It began when I read this on the wall of a doctor’s office:

When you expect things to happen, Strangely enough, they will happen. Your expectations energize your goals And give them momentum. Your life will always respond to your Outlook.  So, set your goals high. You must first expect to succeed if You want to succeed.  And you can’t Expect to succeed beyond your wildest Expectations unless you begin with Some pretty wild expectations. When you believe something good Can happen, it does.  The dreams You choose to believe in will come To be. Expect success and it is yours!”

Had I read this homily earlier in my life I would have said, with some cynicism, “yeah, right.” But things have happened to change my mind.

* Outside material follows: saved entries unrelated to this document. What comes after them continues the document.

DFT results

monoclinic K₃TlAc₂O₆ (C2/m, no. 12) by DFT (r2SCAN) => electrons per atom (filled shells, Ac 6d) 1.1, band centre from the valence band top (filled shells, Ac 6d) -1.65 eV, electrons per atom (filled shells, Ac 5f) 0.5, band centre from the valence band top (filled shells, Ac 5f) -1.24 eV, electrons per atom (filled shells, O 2p) 4.9, band centre from the valence band top (filled shells, O 2p) -1.04 eV
tetragonal SbOF₃ (P4₂/mnm, no. 136) by r²SCAN+rVV10 => electrons per atom (filled shells, F 2p) 5.5, band centre from the valence band top (filled shells, F 2p) -2.83 eV
monoclinic HgS₂O₇ (P2₁/c, no. 14) by DFT (r2SCAN) => electrons per atom (filled shells, Hg 5d) 9.9, band centre from the valence band top (filled shells, Hg 5d) -4.25 eV, electrons per atom (filled shells, S 3p) 1.3, band centre from the valence band top (filled shells, S 3p) -6.48 eV, electrons per atom (filled shells, O 2p) 4.9, band centre from the valence band top (filled shells, O 2p) -3.15 eV
orthorhombic Ba₃Ni₃Ga₈ (Immm, no. 71) by DFT (r2SCAN) => electrons per atom (filled shells, Ga 4p) 2.4, band centre from the Fermi level (filled shells, Ga 4p) -2.98 eV
orthorhombic C₈H₃ClN₃OS₄ (Pna2₁, no. 33) by r²SCAN+rVV10 => electrons per atom (filled shells, N 2p) 3.4, band centre from the Fermi level (filled shells, N 2p) -5.19 eV, electrons per atom (filled shells, S 3p) 3.5, band centre from the Fermi level (filled shells, S 3p) -5.36 eV, electrons per atom (filled shells, Cl 3p) 5.0, band centre from the Fermi level (filled shells, Cl 3p) -5.51 eV
orthorhombic K₂HgSn (Cmcm, no. 63) by DFT (r2SCAN) => electrons per atom (filled shells, Sn 5p) 3.8, band centre from the valence band top (filled shells, Sn 5p) -1.26 eV
Cs2WBr6 (Fm-3m) by r²SCAN+U+rVV10 => electrons per atom (filled shells, Cs 5p) 6.0, band centre from the valence band top (filled shells, Cs 5p) -6.88 eV, electrons per atom (filled shells, W 5d) 4.3, electrons per atom (filled shells, Br 4p) 5.5, band centre from the valence band top (filled shells, Br 4p) -1.87 eV
cubic CrFeAl₂ (Fm-3m, no. 225) by DFT (r2SCAN) => electrons per atom (filled shells, Cr 3d) 5.2, band centre from the Fermi level (filled shells, Cr 3d) -2.21 eV, electrons per atom (filled shells, Fe 3d) 7.1, band centre from the Fermi level (filled shells, Fe 3d) -1.33 eV, electrons per atom (filled shells, Al 3p) 2.3, band centre from the Fermi level (filled shells, Al 3p) -3.62 eV
triclinic BaCo₂(AsO₄)₂ (P-1, no. 2) by r²SCAN+U => electrons per atom (filled shells, Ba 5p) 5.9, band centre from the valence band top (filled shells, Ba 5p) -10.96 eV, electrons per atom (filled shells, Co 3d) 7.2, band centre from the valence band top (filled shells, Co 3d) -2.51 eV, electrons per atom (filled shells, As 4s) 0.5, band centre from the valence band top (filled shells, As 4s) -8.91 eV
tetragonal Sr₂Pt₄GaSn₃ (P-4m2, no. 115) by DFT (r2SCAN) => electrons per atom (filled shells, Sn 5s) 1.5, band centre from the Fermi level (filled shells, Sn 5s) -7.83 eV, electrons per atom (filled shells, Sn 5p) 2.9, band centre from the Fermi level (filled shells, Sn 5p) -3.35 eV
tetragonal CaFeSn₂O₆ (P4₂/nmc, no. 137) by r²SCAN+U => electrons per atom (filled shells, O 2p) 5.1, band centre from the valence band top (filled shells, O 2p) -3.64 eV
hexagonal Ti₆IrSn₂ (P-62m, no. 189) by DFT (r2SCAN) => electrons per atom (filled shells, Sn 5p) 3.2, band centre from the Fermi level (filled shells, Sn 5p) -3.08 eV
triclinic KCuP₃O₉ (P1, no. 1) by r²SCAN+U => electrons per atom (filled shells, O 2p) 5.0, band centre from the valence band top (filled shells, O 2p) -3.46 eV
tetragonal Sr₂CuRhO₆ (I4/m, no. 87) by DFT (r2SCAN) => electrons per atom (filled shells, Cu 3d) 9.1, band centre from the Fermi level (filled shells, Cu 3d) -3.03 eV, electrons per atom (filled shells, Rh 4d) 6.6, band centre from the Fermi level (filled shells, Rh 4d) -4.87 eV, electrons per atom (filled shells, O 2p) 5.0, band centre from the Fermi level (filled shells, O 2p) -2.85 eV
ThBr3Cl (C2/m) by r²SCAN+rVV10 => electrons per atom (filled shells, Th 6d) 2.1, electrons per atom (filled shells, Th 5f) 0.6, band centre from the valence band top (filled shells, Th 5f) -1.30 eV, electrons per atom (filled shells, Br 4p) 5.2, band centre from the valence band top (filled shells, Br 4p) -1.69 eV, electrons per atom (filled shells, Cl 3p) 5.3
triclinic C₂₂H₁₈N₄O₆ (P-1, no. 2) by r²SCAN+rVV10 => electrons per atom (filled shells, N 2p) 3.3, band centre from the valence band top (filled shells, N 2p) -5.37 eV
monoclinic Sc₆BiAs₂Te₃ (C2/m, no. 12) by DFT (r2SCAN) => electrons per atom (filled shells, Sc 3d) 1.9, band centre from the Fermi level (filled shells, Sc 3d) -2.76 eV, electrons per atom (filled shells, Bi 6s) 1.7, band centre from the Fermi level (filled shells, Bi 6s) -11.46 eV, electrons per atom (filled shells, Bi 6p) 4.0, band centre from the Fermi level (filled shells, Bi 6p) -2.88 eV
orthorhombic Ba₂Ag₅In₃ (Ibam, no. 72) by DFT (r2SCAN) => electrons per atom (filled shells, In 5p) 2.7, band centre from the Fermi level (filled shells, In 5p) -2.14 eV
tetragonal NiZnGe (P4/nmm, no. 129) by DFT (r2SCAN) => electrons per atom (filled shells, Ni 3d) 8.9, band centre from the Fermi level (filled shells, Ni 3d) -2.19 eV, electrons per atom (filled shells, Zn 3d) 10, band centre from the Fermi level (filled shells, Zn 3d) -7.51 eV, electrons per atom (filled shells, Ge 4s) 1.7, band centre from the Fermi level (filled shells, Ge 4s) -8.99 eV
orthorhombic CuZrTiO₅ (P2₁2₁2₁, no. 19) by r²SCAN+U => electrons per atom (filled shells, O 2p) 5.0, band centre from the valence band top (filled shells, O 2p) -2.97 eV
monoclinic RbHgI₃·H₂O (Cc, no. 9) by r²SCAN+rVV10 => electrons per atom (filled shells, H 1s) 0.4, band centre from the valence band top (filled shells, H 1s) -7.60 eV, electrons per atom (filled shells, I 5p) 5.5, band centre from the valence band top (filled shells, I 5p) -1.18 eV
monoclinic CaMnP₂O₇ (P2₁/c, no. 14) by r²SCAN+U => electrons per atom (filled shells, Mn 3d) 5.2, band centre from the valence band top (filled shells, Mn 3d) -1.86 eV, electrons per atom (filled shells, P 3p) 1.1, band centre from the valence band top (filled shells, P 3p) -6.36 eV, electrons per atom (filled shells, O 2p) 5.1, band centre from the valence band top (filled shells, O 2p) -3.92 eV
orthorhombic Y₃Cu₂Ga₃ (Cmcm, no. 63) by DFT (r2SCAN) => electrons per atom (filled shells, Y 4d) 2.0, band centre from the Fermi level (filled shells, Y 4d) -2.05 eV, electrons per atom (filled shells, Cu 3d) 9.7, band centre from the Fermi level (filled shells, Cu 3d) -3.21 eV, electrons per atom (filled shells, Ga 4s) 1.2, band centre from the Fermi level (filled shells, Ga 4s) -6.38 eV
cubic Fe₇GaN₂ (Fm-3m, no. 225) by DFT (r2SCAN) => electrons per atom (filled shells, N 2p) 4.3, band centre from the Fermi level (filled shells, N 2p) -6.99 eV
tetragonal RhPt₁₂Sb₃ (P4/mmm, no. 123) by DFT (r2SCAN) => electrons per atom (filled shells, Rh 4d) 8.2, band centre from the Fermi level (filled shells, Rh 4d) -2.23 eV, electrons per atom (filled shells, Pt 5d) 9.0, band centre from the Fermi level (filled shells, Pt 5d) -3.51 eV, electrons per atom (filled shells, Sb 5s) 1.7, band centre from the Fermi level (filled shells, Sb 5s) -10.39 eV
trigonal Rb₃V₅O₁₄ (P31m, no. 157) by DFT (r2SCAN) => electrons per atom (filled shells, Rb 4p) 6.0, band centre from the valence band top (filled shells, Rb 4p) -8.19 eV, electrons per atom (filled shells, V 3d) 2.9, band centre from the valence band top (filled shells, V 3d) -3.24 eV, electrons per atom (filled shells, O 2p) 4.8, band centre from the valence band top (filled shells, O 2p) -2.16 eV
triclinic Sr₃Ga₄O₉ (P-1, no. 2) by DFT (r2SCAN) => electrons per atom (filled shells, Ga 4s) 0.5, band centre from the valence band top (filled shells, Ga 4s) -4.99 eV, electrons per atom (filled shells, Ga 4p) 0.8, band centre from the valence band top (filled shells, Ga 4p) -2.80 eV, electrons per atom (filled shells, O 2p) 5.1, band centre from the valence band top (filled shells, O 2p) -1.59 eV
CoNi3Pd (P21/m) by DFT (r2SCAN) => electrons per atom (filled shells, Co 3d) 7.7, band centre from the Fermi level (filled shells, Co 3d) -3.02 eV, electrons per atom (filled shells, Ni 3d) 8.8, band centre from the Fermi level (filled shells, Ni 3d) -2.29 eV, electrons per atom (filled shells, Pd 4d) 9.3, band centre from the Fermi level (filled shells, Pd 4d) -3.41 eV
tetragonal Er₂Mg₂Ru (I4/mmm, no. 139) by DFT (r2SCAN) => electrons per atom (filled shells, Er 5d) 2.2, band centre from the Fermi level (filled shells, Er 5d) -1.88 eV, electrons per atom (filled shells, Ru 4d) 7.4, band centre from the Fermi level (filled shells, Ru 4d) -2.02 eV
Na2PbCeBr8 (P2/m) by r²SCAN+rVV10 => electrons per atom (filled shells, Pb 6s) 2.0, band centre from the valence band top (filled shells, Pb 6s) -6.67 eV, electrons per atom (filled shells, Pb 6p) 1.3, electrons per atom (filled shells, Ce 5d) 2.0, electrons per atom (filled shells, Ce 4f) 1.0, band centre from the valence band top (filled shells, Ce 4f) -1.78 eV
orthorhombic Pb₄Pt₂Sb₂O₁₃ (Imm2, no. 44) by DFT (r2SCAN) => electrons per atom (filled shells, Pb 6s) 1.8, band centre from the valence band top (filled shells, Pb 6s) -6.80 eV, electrons per atom (filled shells, Pb 6p) 1.0, band centre from the valence band top (filled shells, Pb 6p) -4.37 eV, electrons per atom (filled shells, Pt 5d) 7.6, band centre from the valence band top (filled shells, Pt 5d) -4.40 eV
monoclinic KTbP₄O₁₂ (P2₁, no. 4) by DFT (r2SCAN) => electrons per atom (filled shells, K 3p) 6.0, band centre from the valence band top (filled shells, K 3p) -10.77 eV, electrons per atom (filled shells, Tb 5d) 1.1, band centre from the valence band top (filled shells, Tb 5d) -3.73 eV, electrons per atom (filled shells, P 3p) 1.1, band centre from the valence band top (filled shells, P 3p) -5.73 eV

Soon after reading this statement of philosophy I discovered a piece of paper in my files I have absolutely no recollection of ever writing.  It was a typewritten (typewriters came before word processors) list of goals I had written ten years before.  Imagine my surprise when I realized that in those intervening years I had achieved almost all of my goals (some of those goals were not small). This event made me face the fact that all my fretting and worrying had been a pointless drain on time and energy.  Despite many setbacks I had succeeded anyway.

Writing out my goals must have established some kind of unconscious expectation.  And while I was crawling along under the weight of my conscious imagination, my unconscious mind was slowly making progress I never gave myself credit for.

What you expect is a habit more than it is a thought process.  That’s why I like to refer to myself as “recovering.”  My natural disposition is to think the worst.  So, I have consciously trained myself to recognize when my thinking starts stinking and to stop it every time it rears its head.   At first I had to be very deliberate and conscious about it.  But as time wore on I have gotten used to it and I find that remembering past victories helps a lot.

What often keeps me going is the fact that I have discovered a corollary principle to the statement: “Expect Success and it is yours.”… “Expect Failure and it is yours as well.”

So, what does this have to do with deathcare?  As a group, our thinking stinks.  We have been through a rough decade.  We have been the subject of media criticism for more than 50 years.  We have come to collectively expect that things will only get worse…and as long as we expect that outcome then we will get it.

As for me?  I think this decade and the next have every potential to be the best in the history of deathcare.  If you have been following my lectures and writing you know that I am backing that opinion up with facts and examples.